_What is required_:
Print the data that follows, exactly and completely.

_Material to process_:
Calculated properties

Al4N3F3 [C2], +1% biaxial strain in the (001) plane; GGA-PBE; volume 10.1 Å³/atom
As4 Cd1 Mg4 Zn1 [Pm, monoclinic], -1.5% biaxial strain in the (100) plane; GLLB-SC; calculated smallest direct gap 1.095 eV
perovskite TiFeO3 [Pnma, orthorhombic]; SevenNet-l3i5 (machine-learned potential) (remark: not the ground state); volume 10.4 Å³/atom; vs expt.: TiFeO3 (R-3): volume 10.53 Å³/atom (diffraction)
Fe5 W3 [Im-3m, cubic]; GGA-PBE; density of states within about 0.2 eV of the Fermi level 1.007 states/eV per atom; spin polarisation near the Fermi level 41.46 %; largest spin moment on one atom 2.532 μB
ordered Si0.5Ge0.5 [Pmma, orthorhombic], at 3 GPa; HSE; calculated smallest direct gap 1.112 eV
Ba2 Hf1 Nb1 O6 [P4/mmm, tetragonal]; r²SCAN; lowest optical phonon at the zone centre (negative if imaginary) 90.59 cm⁻¹
Ca1 F2 [P4/mmm, tetragonal]; GGA-PBEsol; volume 13.4 Å³/atom; vs expt.: Ca1 F2 (Fm-3m): volume 13.59 Å³/atom (diffraction)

_Solution for this problem_:
Calculated properties

Al4N3F3 [C2], +1% biaxial strain in the (001) plane; GGA-PBE; volume 10.1 Å³/atom
As4 Cd1 Mg4 Zn1 [Pm, monoclinic], -1.5% biaxial strain in the (100) plane; GLLB-SC; calculated smallest direct gap 1.095 eV
perovskite TiFeO3 [Pnma, orthorhombic]; SevenNet-l3i5 (machine-learned potential) (remark: not the ground state); volume 10.4 Å³/atom; vs expt.: TiFeO3 (R-3): volume 10.53 Å³/atom (diffraction)
Fe5 W3 [Im-3m, cubic]; GGA-PBE; density of states within about 0.2 eV of the Fermi level 1.007 states/eV per atom; spin polarisation near the Fermi level 41.46 %; largest spin moment on one atom 2.532 μB
ordered Si0.5Ge0.5 [Pmma, orthorhombic], at 3 GPa; HSE; calculated smallest direct gap 1.112 eV
Ba2 Hf1 Nb1 O6 [P4/mmm, tetragonal]; r²SCAN; lowest optical phonon at the zone centre (negative if imaginary) 90.59 cm⁻¹
Ca1 F2 [P4/mmm, tetragonal]; GGA-PBEsol; volume 13.4 Å³/atom; vs expt.: Ca1 F2 (Fm-3m): volume 13.59 Å³/atom (diffraction)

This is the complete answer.